• **Goal of the exercise**:
The complete listing below should be transcribed precisely.

• **Material shown**:

LiAgLu$_{2}$Te$_{4}$ (P2/m)
functional: DFT-PBEsol
mixing energy relative to LiLuTe$_{2}$ and AgLuTe$_{2}$ in the P-3m1 structure: 2.616 meV atom⁻¹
First-principles data

We ran HSE06@PBE on ordered Hf0.5Zr0.5O2 in P-4m2 (ε_biax = -0.75% in the (001) plane) and found that its computed energy gap is 6.3 eV.
When Li2H2OTe in Pm is calculated with PBEsol, the computed energy gap is 0.3 eV.
When Sr2SbNbO6 in Pmm2 is calculated with LAK, the computed energy gap is 0.9 eV.
When Y2TaNbO8 in C2 (+1.5% uniaxial strain along [001]) is calculated with HSE06, the computed energy gap is 5.2 eV.
We ran PBE on MoNbCN in P3m1 (ε_biax = +2.4% in the (0001) plane) and found that its computed energy gap is 0.0 eV.
We ran optB88-vdW on ZnBeO2 in P3m1 and found that its computed energy gap is 2.3 eV.
We ran PBEsol on ordered Ge0.25Si0.75O2 in C2 and found that its computed energy gap is 4.9 eV.
We ran GFN1-xTB (tight binding) on ordered Si1.5Ge0.5C in P3m1 (at a pressure of 8 GPa) (remark: doubtful: it relaxed to a cell whose proportions differ from the given one's by over 8%) and found that its computed energy gap is 0.0 eV.
We ran PBE on Ti2N2O in Cmc21 and found that its computed energy gap is 2.2 eV.
When Pd2BaSb2 in P4/mmm (at the lattice parameters of BaPd2As2) is calculated with LDA, the computed energy gap is 0.0 eV.
We ran HSE06 on ordered MoS1.5Se0.5 in Pmn2_1 and found that its computed energy gap is 1.3 eV. Experiment gives MoS1.5Se0.5 (alloy, P63/mmc) an optical gap of 1.79 eV (1 layer, photoluminescence).
We ran PBE on tetragonal tungsten trioxide in P4/ncc (ε_biax = -3% in the (100) plane) and found that its computed energy gap is 1.0 eV. Measurements on unstrained WO3 (P21/c) find a band gap of 2.7 eV.
When fluorite calcium fluoride (+2% biaxial strain in (001), no Poisson relaxation) is calculated with HSE06@PBE, the computed energy gap is 8.9 eV. Experiment gives unstrained CaF2 (fluorite, Fm-3m) a band gap of 12.0 eV.
When ordered Cd0.5Zn0.5O in P3m1 (at a pressure of 5 GPa) is calculated with HSE06, the computed energy gap is 1.5 eV.
We ran GLLB-SC on Be2CaAs2 in P-3m1 (+2% strain along the [0001] axis, no transverse cell relaxation) and found that its computed energy gap is 1.5 eV.
When BiSnSbTe4 in I-4m2 is calculated with LDA, the computed energy gap is 0.0 eV.
We ran LDA on 2H-SnS2 in P-3m1 and found that its computed energy gap is 1.0 eV. Experiment gives it a band gap of 2.31 eV.
When ordered W0.5Mo0.5O3 in Amm2 (ε_biax = +1% in the (001) plane) is calculated with revPBE, the computed energy gap is 1.3 eV.
We ran PBEsol on manganese ferrite in F-43m (at the lattice parameters of MnAl2O4) and found that its computed energy gap is 0.0 eV. When MnFe2O4 (Fd-3m) is measured, the optical gap is 1.5 eV (nanostructure, 6 nm, diffuse reflectance).
We ran MS2 on Al2InN3 in Cm (ε_biax = +2% in the (010) plane) and found that its computed energy gap is 1.5 eV.
When t-selenium (ε_biax = -1.2% in the (0001) plane) is calculated with optB88-vdW, the computed energy gap is 0.4 eV. In the lab, unstrained Se (P3121) shows a band gap of 1.8 eV (0 K).
We ran rev-vdW-DF2 on WAs in I4_1md and found that its computed energy gap is 0.0 eV.
We ran rVV10 on Sn2FeNi5 in Amm2 (at a pressure of 15 GPa) and found that its computed energy gap is 0.0 eV.
We ran PBE0@PBE on CdNa2Se2O6 in R-3m and found that its computed energy gap is 6.0 eV.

• **Problem solution**:
LiAgLu$_{2}$Te$_{4}$ (P2/m)
functional: DFT-PBEsol
mixing energy relative to LiLuTe$_{2}$ and AgLuTe$_{2}$ in the P-3m1 structure: 2.616 meV atom⁻¹
First-principles data

We ran HSE06@PBE on ordered Hf0.5Zr0.5O2 in P-4m2 (ε_biax = -0.75% in the (001) plane) and found that its computed energy gap is 6.3 eV.
When Li2H2OTe in Pm is calculated with PBEsol, the computed energy gap is 0.3 eV.
When Sr2SbNbO6 in Pmm2 is calculated with LAK, the computed energy gap is 0.9 eV.
When Y2TaNbO8 in C2 (+1.5% uniaxial strain along [001]) is calculated with HSE06, the computed energy gap is 5.2 eV.
We ran PBE on MoNbCN in P3m1 (ε_biax = +2.4% in the (0001) plane) and found that its computed energy gap is 0.0 eV.
We ran optB88-vdW on ZnBeO2 in P3m1 and found that its computed energy gap is 2.3 eV.
We ran PBEsol on ordered Ge0.25Si0.75O2 in C2 and found that its computed energy gap is 4.9 eV.
We ran GFN1-xTB (tight binding) on ordered Si1.5Ge0.5C in P3m1 (at a pressure of 8 GPa) (remark: doubtful: it relaxed to a cell whose proportions differ from the given one's by over 8%) and found that its computed energy gap is 0.0 eV.
We ran PBE on Ti2N2O in Cmc21 and found that its computed energy gap is 2.2 eV.
When Pd2BaSb2 in P4/mmm (at the lattice parameters of BaPd2As2) is calculated with LDA, the computed energy gap is 0.0 eV.
We ran HSE06 on ordered MoS1.5Se0.5 in Pmn2_1 and found that its computed energy gap is 1.3 eV. Experiment gives MoS1.5Se0.5 (alloy, P63/mmc) an optical gap of 1.79 eV (1 layer, photoluminescence).
We ran PBE on tetragonal tungsten trioxide in P4/ncc (ε_biax = -3% in the (100) plane) and found that its computed energy gap is 1.0 eV. Measurements on unstrained WO3 (P21/c) find a band gap of 2.7 eV.
When fluorite calcium fluoride (+2% biaxial strain in (001), no Poisson relaxation) is calculated with HSE06@PBE, the computed energy gap is 8.9 eV. Experiment gives unstrained CaF2 (fluorite, Fm-3m) a band gap of 12.0 eV.
When ordered Cd0.5Zn0.5O in P3m1 (at a pressure of 5 GPa) is calculated with HSE06, the computed energy gap is 1.5 eV.
We ran GLLB-SC on Be2CaAs2 in P-3m1 (+2% strain along the [0001] axis, no transverse cell relaxation) and found that its computed energy gap is 1.5 eV.
When BiSnSbTe4 in I-4m2 is calculated with LDA, the computed energy gap is 0.0 eV.
We ran LDA on 2H-SnS2 in P-3m1 and found that its computed energy gap is 1.0 eV. Experiment gives it a band gap of 2.31 eV.
When ordered W0.5Mo0.5O3 in Amm2 (ε_biax = +1% in the (001) plane) is calculated with revPBE, the computed energy gap is 1.3 eV.
We ran PBEsol on manganese ferrite in F-43m (at the lattice parameters of MnAl2O4) and found that its computed energy gap is 0.0 eV. When MnFe2O4 (Fd-3m) is measured, the optical gap is 1.5 eV (nanostructure, 6 nm, diffuse reflectance).
We ran MS2 on Al2InN3 in Cm (ε_biax = +2% in the (010) plane) and found that its computed energy gap is 1.5 eV.
When t-selenium (ε_biax = -1.2% in the (0001) plane) is calculated with optB88-vdW, the computed energy gap is 0.4 eV. In the lab, unstrained Se (P3121) shows a band gap of 1.8 eV (0 K).
We ran rev-vdW-DF2 on WAs in I4_1md and found that its computed energy gap is 0.0 eV.
We ran rVV10 on Sn2FeNi5 in Amm2 (at a pressure of 15 GPa) and found that its computed energy gap is 0.0 eV.
We ran PBE0@PBE on CdNa2Se2O6 in R-3m and found that its computed energy gap is 6.0 eV.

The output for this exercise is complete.